The CAA fast-tracks Indian citizenship for religious minorities from Afghanistan, Bangladesh, and Pakistan, claiming to help those who have fled religious persecution. The act explicitly excludes Muslims, threatening to expel those without proper documentation who fled to the country in 1971 after the Bangladesh Liberation War and have been calling India home ever since.
The CAA is coupled with a plan to implement the National Registry of Citizens nationwide, which has already stripped two million Muslims of citizenship in the state of Assam. The escalating violence has left Muslims in India feeling as though their livelihoods are at stake.
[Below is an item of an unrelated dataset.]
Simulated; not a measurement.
{"formula": "CdS", "space_group": "P6_3mc", "property": "relaxed structure and ground state", "method": {"name": "MS2", "program": "VASP 6.6.1", "in_general": "The crystal is relaxed with density functional theory in VASP, a plane-wave PAW code, using MS2, a meta-GGA functional, with spin. DFT starts from a learned potential's guess (PET-MAD or PET-OMat) where that lies near the starting structure, and from the starting structure too where the guess goes far. A few collinear magnetic orders are tried wherever a moment survives, and the relaxation keeps the starting symmetry unless such an order lowers it. All this is at 0 K, for perfectly ordered crystals, without zero-point energy, spin–orbit coupling, a Hubbard U or long-range dispersion forces. VASP gives the energies, forces and stresses, and our own optimiser moves the atoms and the cell, with the stress corrected for the finite cutoff. In our tests, runs on one structure settled in states up to 0.17 eV per atom apart, and volumes were up to 8% too small."}, "structure": {"cell": {"a": 4.157, "c": 6.749}, "sites": [["Cd", "2b", "1/3", "2/3", 0], ["S", "2b", "1/3", "2/3", 0.377]], "relaxed_in": "MS2", "starting_structure": "a measured one from the Crystallography Open Database", "before_relaxation": {"space_group": "P6_3mc", "cell": {"a": 4.15, "c": 6.737}, "sites": [["Cd", "2b", "1/3", "2/3", 0], ["S", "2b", "1/3", "2/3", 0.375]]}}, "values": {"volume_Å3_per_atom": 25.25, "density_g_per_cm3": 4.75, "formation_energy_eV_per_atom": -0.643, "band_gap_eV": 1.52, "least_direct_gap_eV": 1.52, "magnetic_order": "none"}, "measured": ["Measured at an unlisted temperature: a = 4.150 Å and c = 6.737 Å (Ulrich and Zachariasen, Zeitschrift für Kristallographie, 1925; COD 1011054). Cells that old were often given in kX units, and so may be 0.2% too short. The relaxed volume is 0.5% larger. In the measured cell, the relaxed fractional coordinates put every atom within 0.01 Å of its measured place."], "notes_on_the_results": {"notes": ["Relaxed CdS: space group P6_3mc, 4 atoms in the primitive cell, 25.25 Å³ per atom, 4.75 g/cm³", "Neighbours: Cd has 4 S at 2.54 Å [CdS₄ tetrahedron]. S has 4 Cd at 2.54 Å.", "Formation energy: −0.643 eV per atom, from hcp Cd (space group P6_3/mmc) and orthorhombic S₈ (space group Fddd).", "Magnetism: no moments survive from a start with parallel spins.", "Band gap (MS2): 1.52 eV, direct, at Γ."]}, "run_times": {"this_calculation": ["VASP, MS2 single point, 2 runs (4 atoms): 32 s (75 k-points, spin-polarised, light settings) and 64 s (245 k-points) on 4 vCPUs (AMD EPYC).", "The learned potential PET-OMat, finite-difference Hessian to precondition DFT's relaxation (4 atoms): 8 s on 4 vCPUs (Intel Xeon).", "VASP, MS2 relaxation (4 atoms, 75 k-points, 3 steps): 82 s on 4 vCPUs (AMD EPYC).", "VASP, MS2 single point with band energies (4 atoms, 144 k-points, bands at 67 k-points): 2.6 min on 4 vCPUs (AMD EPYC).", "Together these used 23 vCPU-minutes."]}}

Hindus form the nation’s religious majority group while Muslims are a sizeable minority in India, which has a long history of Islamophobic immigration policies.
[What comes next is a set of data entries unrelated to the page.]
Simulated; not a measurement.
{"formula": "Zr2NiCu3Si4", "space_group": "P-4m2", "property": "Bader charges", "method": {"name": "r²SCAN, with Bader's analysis of the density", "program": "our DFT code", "known_error": "In our tests on over 100 crystals, our DFT code's and VASP's mean charges of an element differed by 0.01 e in the median, and by about 0.3 e at most, in perchlorates, where our DFT code's match a calculation with all the electrons."}, "notes": ["Sites are numbered by element in the order of the structure's list, and are given only where an element's atoms differ by 0.05 e or more.", "A Bader charge is not an oxidation state: in a salt it's usually smaller, and in an alloy it also counts how the atoms share the space.", "Our own script averages the atoms' charges, and gives any maximum of the density on a bond between two like atoms of a non-metal or metalloid to those atoms.", "Electrons between the atoms, as in an electride, count as an atom's unless the density has a maximum there."], "structure": {"cell": {"a": 3.744, "c": 10.022}, "sites": [["Zr", "2g", 0, 0.5, 0.2474], ["Ni", "1a", 0, 0, 0], ["Cu", "1b", 0.5, 0.5, 0], ["Cu", "1c", 0.5, 0.5, 0.5], ["Cu", "1d", 0, 0, 0.5], ["Si", "2g", 0, 0.5, 0.6405], ["Si", "2g", 0, 0.5, 0.87]], "relaxed_in": "r²SCAN", "starting_structure": "a guess, made by putting other elements into another crystal's structure, and relaxing or resizing it with learned potentials"}, "values": {"mean_charges_e": {"Zr": 1.59, "Ni": -0.56, "Cu": -0.3, "Si": -0.43}, "charges_of_unlike_sites_e": {"Cu1": -0.35, "Cu2": -0.29, "Cu3": -0.27, "Si1": -0.62, "Si2": -0.24}, "mean_basin_volumes_Å3": {"Zr": 14.1, "Ni": 13.0, "Cu": 12.6, "Si": 15.3}}, "ground_state": {"method": "r²SCAN", "program": "our DFT code", "energy_above_hull_meV_per_atom": 0, "magnetic_order": "none"}, "run_times": {"this_property": ["Our DFT code, r²SCAN single point with Bader charges (10 atoms, 600 k-points): 57 s on 4 vCPUs (AMD EPYC)."]}}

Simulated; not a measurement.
{"formula": "Hf2TiPtN", "space_group": "P4/mmm", "property": "a calculation that gave no result", "of": {"calculation": "magnetocrystalline anisotropy", "settings": {"functional": "r2SCAN", "self-consistent": false}}, "method": {"name": "magnetocrystalline anisotropy, for the crystal as relaxed in r²SCAN", "program": "dft"}, "caution": "The crystal's structure or ground state is in some doubt; see the notes after the results.", "structure": {"cell": {"a": 4.359, "c": 4.096}, "sites": [["Hf", "2e", 0, 0.5, 0.5], ["Ti", "1a", 0, 0, 0], ["Pt", "1c", 0.5, 0.5, 0], ["N", "1b", 0, 0, 0.5]], "relaxed_in": "r²SCAN", "starting_structure": "a calculated one from the Alexandria database"}, "ground_state": {"method": "r²SCAN", "program": "dft", "energy_above_hull_meV_per_atom": 98, "magnetic_order": "antiferromagnetic", "kind_of_order_is_decided_in_this_method": false}, "notes_on_the_results": {"notes": ["The anisotropy is not settled, since the spins' response to spin–orbit coupling could not be solved.", "The remaining notes are on the crystal's structure and ground state.", "The magnetic order is undecided, since the lowest states are too close to rank with confidence. Only some starts reach its moments, and DFT often gives such a metal moments that the real one lacks, so this one's may not be real.", "Spin–orbit coupling takes the ground state's density of states at the Fermi level from 0.42 to 0.52 per eV per atom."]}, "run_times": {"this_calculation": ["r²SCAN single point with force-theorem magnetic anisotropy, stopped by an error (10 atoms, 7×7×7 k-mesh, spin-polarised): 85 s on 16 vCPUs (Intel Xeon)."]}}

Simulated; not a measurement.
{"formula": "BaAg2SnS4", "space_group": "I222", "property": "an insulator's band gap by Slater's half-occupation idea, a semilocal stand-in for GW", "method": {"name": "the DFT-1/2 method, starting from the crystal as relaxed in r²SCAN", "program": "VASP 6.6.1; Quantum ESPRESSO 7.5 for the free atoms' tabulated potentials", "run_in": "PBEsol-1/2", "in_general": "Ferreira, Marques and Teles's method (2008) adds to PBEsol the change in an atom's potential on losing half an electron, cut off to give the widest gap. It is self-consistent, without spin–orbit coupling. Against Tran and Blaha's measured gaps (2017), ours average 0.3 eV too wide for 32 semiconductors (at worst 1.0), and too narrow for five wide-gap oxides (0.5), seven wide-gap halides (1.0), and copper(I) oxide and halides (0.9). Quantum ESPRESSO's atomic code gives that change in the potential, and VASP the levels. Our own scripts trim the change, add it to the PAW data, choose the shells and radii, and find the band edges.", "caveats": ["Its base functional and its rule for d shells were kept here partly because the alternatives overshot measured gaps further, and this crystal may have been among those compared."]}, "structure": {"cell": {"a": 6.862, "b": 7.232, "c": 8.188}, "sites": [["Ag", "4i", 0, 0, 0.3134], ["Ba", "2b", 0.5, 0, 0], ["Sn", "2d", 0, 0.5, 0], ["S", "8k", 0.2031, 0.3088, 0.1701]], "relaxed_in": "r²SCAN", "starting_structure": "a measured one from the Crystallography Open Database"}, "values": {"band_gap_in_PBEsol-1/2_in_eV": 1.51, "excess_of_the_least_direct_gap_over_the_band_gap_in_PBEsol-1/2_in_eV": 0.52}, "notes_on_the_results": {"notes": ["Band gap in PBEsol-1/2, by VASP, on the structure that r²SCAN gave: 1.51 eV, indirect, from the zone-boundary point k = (0, 0, 1) to Γ. The least direct gap is 2.03 eV, at the zone-boundary point k = (0, 0, 1). Here k is in the reciprocal axes of the conventional cell.", "In plain PBEsol, the valence top's projection on the atoms' orbitals is 52% S p and 43% Ag d. Half an electron was taken from each of S 3p and Ag 4d.", "The radii were scanned on a coarser k-mesh, where plain PBEsol gives a gap of 0.36 eV. With S 3p's potential cut off at 1.59, 1.86 and 2.18 Å, the gap is 1.41, 1.51 and 1.41 eV, against 0.76 without it, so 1.86 Å was taken. With Ag 4d's potential cut off at 1.15, 1.34 and 1.57 Å, the gap is 1.46, 1.51 and 1.47 eV, against 0.83 without it, so 1.35 Å was taken, at the peak of a curve through those.", "With the correction, the projection is 56% S p and 41% Ag d at the valence top, and 30% S p, 28% Sn s and 23% S s at the conduction bottom.", "Band gap in r²SCAN itself, by our DFT code in the ground state: 0.82 eV, indirect, from the zone-boundary point k = (0, 0, 1) to Γ."]}, "run_times": {"this_calculation": ["VASP, PBEsol-1/2 ground state and band-edge search, with the coarser runs that choose the correction (8 atoms, 96 k-points): 3.9 min on 16 vCPUs (Intel Xeon)."]}}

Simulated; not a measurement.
{"formula": "GdRh3B", "space_group": "Pm-3m", "property": "magnetic ground state among collinear orders", "method": {"name": "r²SCAN", "program": "dft", "known_error": "On compounds whose moments are Gd's in our tests, it told rightly whether a magnet has a net moment or is an antiferromagnet in 74 of 88, and gave a net moment to 14 of the 68 antiferromagnets. Its competing phases and elements may have used one too. Put on one zero, their energies agreed within 0.13 meV per atom in nine of ten, but about one magnetic run in fifty ended in another state."}, "notes": ["The moments are spins alone, and a site's is that within a sphere whose radius is about 0.4 of its atom's shortest bond.", "The polarisation is averaged over about 0.1 eV.", "r²SCAN can choose the wrong magnetic order in a metal."], "caution": "Some of these results are doubtful; see the notes after them.", "structure": {"cell": {"a": 4.193}, "sites": [["Gd", "1a", 0, 0, 0], ["Rh", "3c", 0, 0.5, 0.5], ["B", "1b", 0.5, 0.5, 0.5]], "relaxed_in": "r²SCAN", "starting_structure": "a measured one from the Crystallography Open Database"}, "values": {"magnetic_order": "ferromagnetic", "kind_of_order_is_decided_in_this_method": true, "net_moment_μB_per_formula_unit": 6.33, "magnetisation_T": 1.0, "site_moments_μB": {"Gd": 7.06, "Rh": -0.29}, "spin_polarisation_at_fermi_level_percent": 17, "list_of_orders": [{"order": "parallel spins", "energy_meV_per_magnetic_atom": 0}, {"order": "spins opposed in all of the Gd–Gd pairs at 4.19 Å and none at 5.93 Å", "energy_meV_per_magnetic_atom": 9.9}, {"order": "spins opposed in 2/3 of the Gd–Gd pairs at 4.19 Å and 2/3 at 5.93 Å", "energy_meV_per_magnetic_atom": 15.1}, {"order": "spins opposed in 1/3 of the Gd–Gd pairs at 4.19 Å and half at 5.93 Å", "energy_meV_per_magnetic_atom": 15.5}]}, "measured": ["Measured: saturation moment per atom 1.384 μB (cubic perovskite, powder, in a saturating field, SQUID magnetometry).", "Measured: saturation moment per atom 1.374 μB (cubic perovskite, ceramic, 2 K, isothermal magnetisation)."], "ground_state": {"method": "r²SCAN", "program": "dft", "energy_above_hull_meV_per_atom": 0}, "notes_on_the_results": {"notes": ["By their coarse meshes of k-points, the list's energies can be several meV off.", "The opposed moments on Rh are too small to count in the order's name, and over 0.5 μB they would make it ferrimagnetic.", "This is the lowest state found from five collinear starts. The list's distances and energies, per Gd, are from rougher runs with fewer k-points, on the structure relaxed from parallel spins. With the full k-points, and relaxed only where that promised a gain, the best other state lies 14.3 meV per Gd higher. The list leaves out further states, from +16.0 up."]}}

The ISS released a statement concerning these events on Instagram more than one week after what occurred in Delhi. It only did so after making posts promoting several of its upcoming events during that week across its social media platforms. Although the society’s work and events primarily focus on the experiences of Indian students in Toronto, the time it took the ISS to comment on the situation implied a lack of either knowledge or concern about injustice in India, either of which are troubling.
The statement itself has several problems. Although the ISS condemned the violence and its religious basis, it does not mention that the victims of these attacks were Muslim, nor does it place blame on the BJP’s goons. This indicates to readers that the violence was two-sided, when in reality it was a blatant, targeted attack on Muslims and anti-CAA protestors. Furthermore, the student group has not released any statements or hosted any events about the CAA and National Registry of Citizens, the lockdown in Kashmir, or any other acts of violence, censorship, and suppression that have been plaguing the country for months.
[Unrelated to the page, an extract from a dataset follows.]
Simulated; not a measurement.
{"formula": "CuMn3Cl8", "space_group": "C2/m", "property": "altermagnetism and spin splitting", "method": {"name": "r²SCAN+U+rVV10 (U = 1.7 eV on Mn)", "program": "dft", "known_error": "Its classing of a given order agreed with a second analysis for all 137 antiferromagnets in our tests, so it is as sure as the calculated order and structure."}, "notes": ["The remaining notes are on the crystal's structure and ground state.", "r²SCAN binds monovalent Cu in halides too weakly against divalent Cu and the metal, by 0.3 to 0.5 eV for each Cu atom in our tests against measurement. So it makes the real CuCl, CuBr and CuI unstable, and halides with less Cu too stable.", "r²SCAN+U+rVV10 can choose the wrong magnetic order, or give one to a crystal that really has none."], "caution": "The crystal's structure or ground state is in some doubt; see the notes after the results.", "values": {"is_altermagnet": false, "largest_spin_moment_within_a_sphere_μB": 4.48}, "structure": {"cell": {"a": 12.458, "b": 7.373, "c": 7.222, "beta": 126.66}, "sites": [["Cu", "2a", 0, 0, 0], ["Mn", "2b", 0, 0.5, 0], ["Mn", "4e", 0.25, 0.25, 0], ["Cl", "4i", 0.2288, 0, 0.2291], ["Cl", "4i", 0.247, 0, 0.7579], ["Cl", "8j", 0.0003, 0.2511, 0.7592]], "relaxed_in": "r²SCAN+U+rVV10 (U = 1.7 eV on Mn)", "starting_structure": "a calculated one from the Alexandria database"}, "ground_state": {"method": "r²SCAN+U+rVV10", "program": "dft", "energy_above_hull_meV_per_atom": 22, "magnetic_order": "antiferromagnetic"}, "notes_on_the_results": {"notes": ["In the calculated order, spins are opposed in all of the Mn1–Mn2 pairs at 3.62 Å and in all of the Cu–Mn1 pairs at 3.69 Å. An element's sites are numbered as they come in the structure. The real crystal's pattern can be another.", "It isn't an altermagnet, since a translation takes one spin's atoms to the other's, which makes the two spins' bands the same at every k-point. None of the orders that were searched is one.", "The remaining notes are on the crystal's structure and ground state.", "The crystal has moments on Cu, which has no U, and in our tests on such compounds the gap in r²SCAN+U+rVV10 was typically a third of HSE06's."]}}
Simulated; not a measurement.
{"formula": "CaFeB4", "space_group": "Cmmm", "property": "magnetic ground state among collinear orders", "method": {"name": "r²SCAN", "program": "dft", "known_error": "On metals of V to Ni other than oxides and halides in our tests, it told rightly whether a magnet has a net moment or is an antiferromagnet in 82 of 96, made strong magnets' net moments 14% too large on average, and gave moments to 13 of 22 that have no magnetic order. Its competing phases and elements may have used any of our builds. Put on one zero, their energies agreed within 0.13 meV per atom in nine of ten, but about one magnetic run in fifty ended in another state."}, "notes": ["The moments are spins alone, and a site's is that within a sphere whose radius is about 0.4 of its atom's shortest bond.", "r²SCAN puts the magnetic metals Cr, Fe and Co too low in energy beside many of their compounds, so one that has been made can seem unstable, most of all where that element is among its competing phases.", "Plain r²SCAN's moments in the antiferromagnetic metals that we tested were about right where the measured ones are large, but 1 to 2 μB too high where those are about 2 μB or less. Plain r²SCAN also gives moments, small or large, to many metals that have no magnetic order."], "caution": "Some of these results are doubtful; see the notes after them.", "structure": {"cell": {"a": 7.267, "b": 9.352, "c": 3.326}, "sites": [["Ca", "4i", 0, 0.1982, 0], ["Fe", "4g", 0.3349, 0, 0], ["B", "4h", 0.1346, 0, 0.5], ["B", "4j", 0, 0.4094, 0.5], ["B", "8q", 0.2213, 0.3449, 0.5]], "relaxed_in": "r²SCAN", "starting_structure": "a calculated one, made by putting other elements into a structure from the Materials Project or the Crystallography Open Database and relaxing it with the learned potential PET-OMat"}, "values": {"magnetic_order": "antiferromagnetic", "kind_of_order_is_decided_in_this_method": true, "net_moment_μB_per_formula_unit": 0.0, "site_moments_μB": {"Fe": [1.27, -1.27]}, "list_of_orders": [{"order": "the ground state's order (spins opposed in none of the Fe–Fe pairs at 2.44 Å, all at 3.32 Å and none at 4.83 Å)", "energy_meV_per_magnetic_atom": -36}, {"order": "spins opposed in none of the Fe–Fe pairs at 2.44 Å, all at 3.32 Å and half at 4.83 Å", "energy_meV_per_magnetic_atom": -26}, {"order": "spins opposed in none of the Fe–Fe pairs at 2.44 Å, all at 3.32 Å and all at 4.83 Å", "energy_meV_per_magnetic_atom": -22}, {"order": "spins opposed in none of the Fe–Fe pairs at 2.44 Å, none at 3.32 Å and half at 4.83 Å", "energy_meV_per_magnetic_atom": -12.4}, {"order": "parallel spins", "energy_meV_per_magnetic_atom": 0}, {"order": "spins opposed in all of the Fe–Fe pairs at 2.44 Å, all at 3.32 Å and half at 4.83 Å (0.7 μB on Fe)", "energy_meV_per_magnetic_atom": 107}]}, "ground_state": {"method": "r²SCAN", "program": "dft", "energy_above_hull_meV_per_atom": 51}, "notes_on_the_results": {"notes": ["By their coarse meshes of k-points, the list's energies can be several meV off.", "Spins are parallel out to 2.40 Å, and opposed in all of the Fe–Fe pairs at 3.33 Å and in all at 4.10 Å. The spins form alternating (001) layers, 3.3 Å apart.", "This is the lowest state found from 18 collinear starts. The list's distances and energies, per Fe, are from rougher runs with fewer k-points, on the structure relaxed from parallel spins. With the two compared states relaxed and with the full k-points, this state lies 39 meV per Fe below parallel spins. The list leaves out further states, from −7.3 up."]}}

The pogrom in Delhi lasted for three days, as Hindus attacked the Muslim population and Muslims fought back. The violence killed more than 40, injuring more than 200, and lead to the devastation of 79 homes and 327 shops. The victims were mostly Muslim.
Journalists reporting on the event were also assaulted, with many being asked to prove their religion. A mosque in Delhi was subject to arson attacks and vandalism, with rioters even going so far as to climb to the top of a minaret and place a saffron flag depicting the Hindu god Hanuman. The police did little to help those being attacked, with some even joining in to shoot at and taunt severely injured protestors who were lying helplessly on the ground.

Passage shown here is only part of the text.